IF NECESSARY, COURSE WILL MIGRATE TO ZOOM IF CONDITIONS CHANGE.
Cape Cod’s history is indelibly linked to Nov. 1620 when the Pilgrims landed at Provincetown. In Massachusetts, the Cape and Islands–and in numerous locations of North America--thousands of places are named for Native American peoples, cultures and nations. Yet most of the history we were taught in our schools comes from the European and American perspectives; Native American history is often generalized, glossed over, romanticized or not taught at all.
Join retired Advanced Placement United States History teacher Paul Savage for a journey back to the origins of human settlement in North America and the Cape.
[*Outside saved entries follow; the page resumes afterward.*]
lanthanum(III) oxide & P$\bar{3}$m1 & A-type structure, in tension along [0001], other stresses relaxed & r2SCAN & - & transverse strain ε$_{⊥}$ orthogonal to [2$\bar{1}$$\bar{1}$0] and the load under an applied tensile strain of 1% -0.2 %; transverse strain ε$_{⊥}$ orthogonal to [2$\bar{1}$$\bar{1}$0] and the load under an applied tensile strain of 2.5% -0.6 %; transverse strain ε$_{⊥}$ orthogonal to [2$\bar{1}$$\bar{1}$0] and the load under an applied tensile strain of 5% -1.2 %; transverse strain ε$_{⊥}$ orthogonal to [2$\bar{1}$$\bar{1}$0] and the load under an applied tensile strain of 7.5% -1.7 %; transverse strain ε$_{⊥}$ orthogonal to [2$\bar{1}$$\bar{1}$0] and the load under an applied tensile strain of 10% -2.2 %; transverse strain ε$_{⊥}$ orthogonal to [2$\bar{1}$$\bar{1}$0] and the load under an applied tensile strain of 12.5% -2.6 % \\
RuAl & Pm-3m & under a constant hydrostatic pressure of 8 GPa, in tension along [100], other stresses relaxed, stress and strain counted from the hydrostatic state & r2SCAN & - & transverse strain ε_[010] under an applied tensile strain of 15% -4.1 %; transverse strain ε_[010] under an applied tensile strain of 16.3% -4.5 %; transverse strain ε_[010] under an applied tensile strain of 17.5% -4.9 %; transverse strain ε_[010] under an applied tensile strain of 18.1% -5.1 %; transverse strain ε_[010] under an applied tensile strain of 18.8% -5.4 %; transverse strain ε_[010] under an applied tensile strain of 20% -5.9 % \\
trisilicon tetranitride & P6$_{3}$/m & β-Si3N4-type structure, in tension along [10-10], other stresses relaxed & r2SCAN & - & transverse strain ε$_{⊥}$ orthogonal to [0001] and the load under an applied tensile strain of 22.5% -6.3 % \\
tantalum mononitride & P$\bar{6}$m2 & WC-type structure, in compression along [2-1-10], other stresses relaxed & r2SCAN & past the first instability in r2SCAN & lateral strain ε$_{lat}$ parallel to [0001] at 22% axial shortening 4.4 %; lateral strain ε$_{lat}$ parallel to [0001] at 22.8% axial shortening 5.1 %; lateral strain ε$_{lat}$ parallel to [0001] at 23.4% axial shortening 5.8 %; lateral strain ε$_{lat}$ parallel to [0001] at 24% axial shortening 7.5 %; lateral strain ε$_{lat}$ parallel to [0001] at 26% axial shortening 12.2 % \\
tungsten monocarbide & P$\bar{6}$m2 & WC-type structure, in tension along [2-1-10], other stresses relaxed & r2SCAN & - & transverse strain ε_[0001] under an applied tensile strain of 30% -3.0 % \\
BAs & F-43m & in tension along [111], other stresses relaxed & r2SCAN & - & transverse strain ε$_{⊥}$ orthogonal to [1$\bar{1}$0] and the load under an applied tensile strain of 15% -0.7 %; transverse strain ε$_{⊥}$ orthogonal to [1$\bar{1}$0] and the load under an applied tensile strain of 16.2% -0.7 %; transverse strain ε$_{⊥}$ orthogonal to [1$\bar{1}$0] and the load under an applied tensile strain of 17.5% -0.7 % \\
copper & Fm$\bar{3}$m & in tension along [110], other stresses relaxed & r2SCAN & - & transverse strain ε_[001] under an applied tensile strain of 1% -0.8 %; transverse strain ε_[001] under an applied tensile strain of 2.5% -2.1 %; transverse strain ε_[001] under an applied tensile strain of 5% -4.4 %; transverse strain ε_[001] under an applied tensile strain of 6.2% -5.6 %; transverse strain ε_[001] under an applied tensile strain of 7.5% -7.0 %; transverse strain ε_[001] under an applied tensile strain of 8.8% -8.4 % \\
tungsten silicide & I4/mmm & C11b structure, in tension along [001], other stresses relaxed & r2SCAN & - & transverse strain ε_[100] under an applied tensile strain of 1% -0.2 %; transverse strain ε_[100] under an applied tensile strain of 2.5% -0.4 %; transverse strain ε_[100] under an applied tensile strain of 5% -0.8 %; transverse strain ε_[100] under an applied tensile strain of 7.5% -1.2 % \\
diplatinum silicide & I4/mmm & in tension along [110], other stresses relaxed & r2SCAN & - & transverse strain ε_[001] under an applied tensile strain of 1% -0.6 %; transverse strain ε_[001] under an applied tensile strain of 1.75% -1.1 %; transverse strain ε_[001] under an applied tensile strain of 2.1% -1.4 % \\
cobalt metal & P6$_{3}$/mmc & in compression along [10-10], other stresses relaxed & PBEsol & - & lateral strain ε$_{lat}$ parallel to [$\bar{1}$2$\bar{1}$0] at 9% axial shortening 8.1 %; lateral strain ε$_{lat}$ parallel to [$\bar{1}$2$\bar{1}$0] at 9.2% axial shortening 8.7 %; lateral strain ε$_{lat}$ parallel to [$\bar{1}$2$\bar{1}$0] at 9.5% axial shortening 9.4 %; lateral strain ε$_{lat}$ parallel to [$\bar{1}$2$\bar{1}$0] at 10% axial shortening 13.1 % \\
titanium & P6$_{3}$/mmc & in tension along [10-10], other stresses relaxed & r2SCAN & in r2SCAN the structure is unstable, or nearly so, even before it's strained; run without spin, though a magnetic state lies lower at the highest stress & transverse strain ε_[$\bar{1}$2$\bar{1}$0] under an applied tensile strain of 15% -2.7 %; transverse strain ε_[$\bar{1}$2$\bar{1}$0] under an applied tensile strain of 17.5% -2.6 %; transverse strain ε_[$\bar{1}$2$\bar{1}$0] under an applied tensile strain of 20% -2.5 %; transverse strain ε_[$\bar{1}$2$\bar{1}$0] under an applied tensile strain of 22.5% -2.4 %; transverse strain ε_[$\bar{1}$2$\bar{1}$0] under an applied tensile strain of 25% -2.4 % \\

This exploration will use historical thinking skills to open a new path of discovery to teach ourselves about the rich, highly advanced and complex cultures that were in North America for thousands of years before European settlement. The five sessions will emphasize the Native American history of the Cape and Islands.
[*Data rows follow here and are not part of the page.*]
Task: estimate the GGA-PBE result for Fe3Ni3B2 (P21).
Answer: length of lattice vector a 4.406 Å, b-axis lattice constant 5.284 Å, cell length c 6.619 Å and conventional unit cell angle β 90.10 deg

Task: estimate the r²SCAN result for Pb3TiZr2O9 (Cmmm) (pressure: 12 GPa).
Answer: length of lattice vector a 5.678 Å, b-axis lattice constant 17.12 Å, cell length c 3.990 Å, density 8.531 g/cc, nearest-neighbor distance averaged over all atoms 2.088 Å and shortest O nearest-neighbour distance 1.913 Å

Q: What does r²SCAN+D3(BJ) give for In2Al2N3Sb (P3m1)?
A: The length of lattice vector a is 3.211 Å, the cell length c is 14.66 Å, the density is 5.675 g/cc, the nearest-neighbor distance averaged over all atoms is 2.073 Å, the shortest Al nearest-neighbour distance is 1.872 Å and the maximum first-shell bond length around aluminum is 1.933 Å.

Q: What does PBE+U give for TlMnVF7 (Cmcm)?
A: The length of lattice vector a is 6.567 Å, the b-axis lattice constant is 10.85 Å and the cell length c is 8.146 Å.

Q: What does GGA-PBE give for α-MnTe (P63/mmc) (under uniaxial strain of -4.5% in the [0001] direction)?
A: The length of lattice vector a is 4.157 Å, the cell length c is 6.156 Å, the density is 6.580 g/cc, the nearest-neighbor distance averaged over all atoms is 2.851 Å, the shortest Mn nearest-neighbour distance is 2.851 Å and the maximum first-shell bond length around manganese is 3.078 Å.
Measurements on unstrained MnTe (hexagonal, P63/mmc) find a density of 6 g/cm³ (298 K). Measurements on unstrained MnTe (α, NiAs type, P63/mmc) find a = 4.143 Å (293 K).

Task: estimate the GGA-PBE result for GaSc3O6 (R-3) (at 3 GPa).
Answer: length of lattice vector a 5.281 Å, cell length c 14.62 Å, density 4.240 g/cc, nearest-neighbor distance averaged over all atoms 2.038 Å, shortest Ga nearest-neighbour distance 2.026 Å and maximum first-shell bond length around gallium 2.026 Å

Q: What does r²SCAN give for ZrTaTi6Si8 (Pmm2) (pressure: 12 GPa)?
A: The length of lattice vector a is 3.589 Å, the b-axis lattice constant is 7.528 Å, the cell length c is 8.252 Å, the density is 5.839 g/cc, the nearest-neighbor distance averaged over all atoms is 2.591 Å and the shortest Ti nearest-neighbour distance is 2.550 Å.

Task: estimate the GGA-PBE result for Au3AgSn4 (R3).
Answer: length of lattice vector a 8.754 Å, cell length c 8.282 Å, density 10.64 g/cc, nearest-neighbor distance averaged over all atoms 2.894 Å, shortest Ag nearest-neighbour distance 2.986 Å and maximum first-shell bond length around silver 3.175 Å

Q: What does GGA-PBE give for LaPbAlNbO6 (F-43m) (pressure: 10 GPa)?
A: The length of lattice vector a is 7.768 Å, the density is 7.964 g/cc, the nearest-neighbor distance averaged over all atoms is 2.065 Å, the shortest La nearest-neighbour distance is 2.747 Å, the maximum first-shell bond length around lanthanum is 2.747 Å and the ΔV/V0 is -4.933 %.

Q: What does GGA-PBE give for Mg3Cd2Zn3O8 (P3m1)?
A: The length of lattice vector a is 3.356 Å, the cell length c is 21.86 Å, the density is 4.844 g/cc, the nearest-neighbor distance averaged over all atoms is 2.013 Å, the shortest O nearest-neighbour distance is 1.980 Å and the maximum first-shell bond length around oxygen is 2.235 Å.

Task: estimate the GGA-PBEsol result for Li4Na2HgPb (P4/mmm) (biaxial ε∥ = +0.8%, (001) plane).
Answer: length of lattice vector a 5.011 Å, cell length c 6.650 Å, density 4.789 g/cc, nearest-neighbor distance averaged over all atoms 2.997 Å, shortest Pb nearest-neighbour distance 2.987 Å and maximum first-shell bond length around lead 3.543 Å

Q: What does r²SCAN give for Ta2W2TiC5 (I4/mmm)?
A: The length of lattice vector a is 3.115 Å, the cell length c is 21.94 Å, the density is 13.06 g/cc and the nearest-neighbor distance averaged over all atoms is 2.153 Å.

Q: What does rev-vdW-DF2 give for a two-dimensional (2D) nanosheet of GeSc2Te4?
A: The length of lattice vector a is 4.074 Å, the nearest-neighbor distance averaged over all atoms is 2.842 Å, the thickness d from the bottommost to the topmost atom is 10.99 Å, the shortest Te nearest-neighbour distance is 2.778 Å and the maximum first-shell bond length around tellurium is 3.029 Å.

Task: estimate the GGA-PBE result for HgPtAs (P4/nmm) (pressure: 1.5 GPa).
Answer: length of lattice vector a 3.891 Å, cell length c 7.595 Å, density 13.59 g/cc and nearest-neighbor distance averaged over all atoms 2.552 Å

Task: estimate the GGA-PBE result for Li4Sr (P63/mmc) (under uniaxial strain of +1.2% in the [0001] direction).
Answer: length of lattice vector a 10.53 Å, cell length c 8.614 Å, density 1.389 g/cc, nearest-neighbor distance averaged over all atoms 3.067 Å, shortest Sr nearest-neighbour distance 3.667 Å and maximum first-shell bond length around strontium 4.436 Å

Task: estimate the GGA-PBE result for Mg17NiZn11 (Cm).
Answer: length of lattice vector a 10.21 Å, b-axis lattice constant 14.47 Å, cell length c 8.832 Å and conventional unit cell angle β 125.0 deg

Task: estimate the GGA-PBEsol result for Co4Cu (Cm).
Answer: length of lattice vector a 9.080 Å, b-axis lattice constant 2.470 Å, cell length c 9.403 Å, density 9.435 g/cc, nearest-neighbor distance averaged over all atoms 2.431 Å and conventional unit cell angle β 92.83 deg

Task: estimate the GGA-PBEsol result for PdAu7 (Cmmm) (under uniaxial strain of -2% in the [100] direction).
Answer: length of lattice vector a 5.665 Å, b-axis lattice constant 16.35 Å, cell length c 2.915 Å, density 18.27 g/cc, nearest-neighbor distance averaged over all atoms 2.814 Å and shortest Au nearest-neighbour distance 2.796 Å

Q: What does GGA-PBEsol give for Zr2TiN3 (P21/m) (biaxial ε∥ = +1%, (010) plane)?
A: The length of lattice vector a is 5.502 Å, the b-axis lattice constant is 3.130 Å, the cell length c is 7.776 Å, the density is 6.755 g/cc, the nearest-neighbor distance averaged over all atoms is 2.199 Å and the shortest Ti nearest-neighbour distance is 2.152 Å.

Task: estimate the r²SCAN result for GaAl7P8 (Pm) (-1% uniaxial strain along [010]).
Answer: length of lattice vector a 6.361 Å, b-axis lattice constant 7.654 Å, cell length c 6.712 Å, density 2.573 g/cc, nearest-neighbor distance averaged over all atoms 2.361 Å and shortest Ga nearest-neighbour distance 2.362 Å

Task: estimate the GGA-PBE result for TiNb (R-3m).
Answer: length of lattice vector a 2.945 Å, cell length c 14.37 Å, density 6.499 g/cc and nearest-neighbor distance averaged over all atoms 2.937 Å

Q: What does GGA-PBE give for Mn6NiGe4 (R-3m)?
A: The length of lattice vector a is 5.163 Å and the cell length c is 19.24 Å.

Task: estimate the GGA-PBE result for Ga3AlAs2Bi2 (Pm).
Answer: length of lattice vector a 7.452 Å, b-axis lattice constant 4.301 Å, cell length c 7.506 Å, density 5.881 g/cc, nearest-neighbor distance averaged over all atoms 2.574 Å and conventional unit cell angle β 109.3 deg

Task: estimate the LDA result for Na3TaSb2O9 (P-3m1).
Answer: length of lattice vector a 5.499 Å, cell length c 6.734 Å, density 6.003 g/cc and nearest-neighbor distance averaged over all atoms 2.102 Å

Task: estimate the r²SCAN result for GeSi2C2Sn (Imm2) (biaxial ε∥ = +0.75%, (010) plane).
Answer: length of lattice vector a 3.137 Å, b-axis lattice constant 11.41 Å, cell length c 5.011 Å, density 5.029 g/cc, nearest-neighbor distance averaged over all atoms 2.050 Å and shortest Sn nearest-neighbour distance 2.398 Å

Q: What does r²SCAN give for Ge3SiO8 (P2) (biaxial ε∥ = -0.5%, (001) plane)?
A: The length of lattice vector a is 4.232 Å, the b-axis lattice constant is 5.236 Å, the cell length c is 4.721 Å, the density is 5.936 g/cc, the nearest-neighbor distance averaged over all atoms is 1.817 Å and the shortest Ge nearest-neighbour distance is 1.846 Å.

Task: estimate the GGA-PBEsol result for tetragonal perovskite BaTiO3.
Answer: length of lattice vector a 3.957 Å, cell length c 4.049 Å, density 6.109 g/cc, nearest-neighbor distance averaged over all atoms 2.084 Å and shortest Ti nearest-neighbor distance 1.838 Å
Measurements on it find a = 3.992, c = 4.036 Å (tetragonal perovskite, 298 K) and a density of 6.02 g/cm³ (perovskite).

Q: What does GGA-PBE give for Cd3In2GeO8 (Cm)?
A: The length of lattice vector a is 18.32 Å, the b-axis lattice constant is 3.401 Å, the cell length c is 6.374 Å, the density is 6.460 g/cc, the nearest-neighbor distance averaged over all atoms is 2.062 Å and the conventional unit cell angle β is 96.53 deg.

Q: What does PBE+U give for Sr2Mn7F18 (P-1)?
A: The length of lattice vector a is 7.121 Å, the b-axis lattice constant is 7.629 Å and the cell length c is 7.861 Å.

Q: What does PBE+D3(BJ) give for tetragonal SnO (biaxial ε∥ = +1.2%, (001) plane)?
A: The length of lattice vector a is 3.884 Å, the cell length c is 4.708 Å, the density is 6.298 g/cc, the nearest-neighbor distance averaged over all atoms is 2.255 Å, the shortest O nearest-neighbour distance is 2.255 Å and the maximum first-shell bond length around oxygen is 2.255 Å.
In the lab, unstrained SnO (tetragonal PbO (B10) type, P4/nmm) shows a = 3.804, c = 4.826 Å. In the lab, unstrained SnO (tetragonal, PbO (red) type, P4/nmm) shows a density of 6.4 g/cm³ (X-ray).

Q: What does GGA-PBE give for NbMoN2 (P3m1)?
A: The length of lattice vector a is 2.901 Å, the cell length c is 11.52 Å, the density is 8.576 g/cc and the nearest-neighbor distance averaged over all atoms is 2.187 Å.

Q: What does GGA-PBE give for SnWO5 (I4mm) (pressure: 6 GPa)?
A: The length of lattice vector a is 5.314 Å, the cell length c is 8.965 Å, the density is 5.019 g/cc, the nearest-neighbor distance averaged over all atoms is 1.851 Å, the shortest Sn nearest-neighbour distance is 1.970 Å and the maximum first-shell bond length around tin is 1.983 Å.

The following themes will guide our journey:
- Migration and Settlement
- Power (Politics)
- Culture and Society
In addition to teaching ourselves about the foundation of Native American history prior to recorded history, the class will examine the diverse cultures and nations in North America (today’s Canada, the United States, Caribbean, Mexico, and Central America), the Eastern Woodlands people, which includes the Native cultures of New England. The class will also discover the Native Peoples of the Cape and Islands and discuss their impact on the region, their legacy and their future.
Through the use of historical thinking skills, we will use the skill of:
- Context, to know what happened before, during and after
- Comparison, to analyze the differences and similarities between the European colonizers and the Native Americans
- Causation, to examine the sparks that lit numerous genocidal conflicts, including the Pequot and King Philip wars
- Continuity, chronology and change-over-time, to map the transformation of Native peoples from migratory hunter-gatherers to the current state of Native American nations.
A major goal of the class is to virtually explore local Native American sites, artifacts and lore from ossuaries in Wellfleet to Corn Hill in Truro-- where Pilgrims took stored corn from the Nausets and disturbed a gravesite-- to the abandoned Native village of Pawtuxet, which became the site of Plymouth Plantation. In so doing we will hope to illuminate ourselves concerning the People of the First Light.
Readings for the course will include Nathaniel Philbrick's "Mayflower, A Story of Courage Community and War," William Chronon's "Changes in the Land," and local sources of insight into Wampanoag, as opposed to European, perspectives.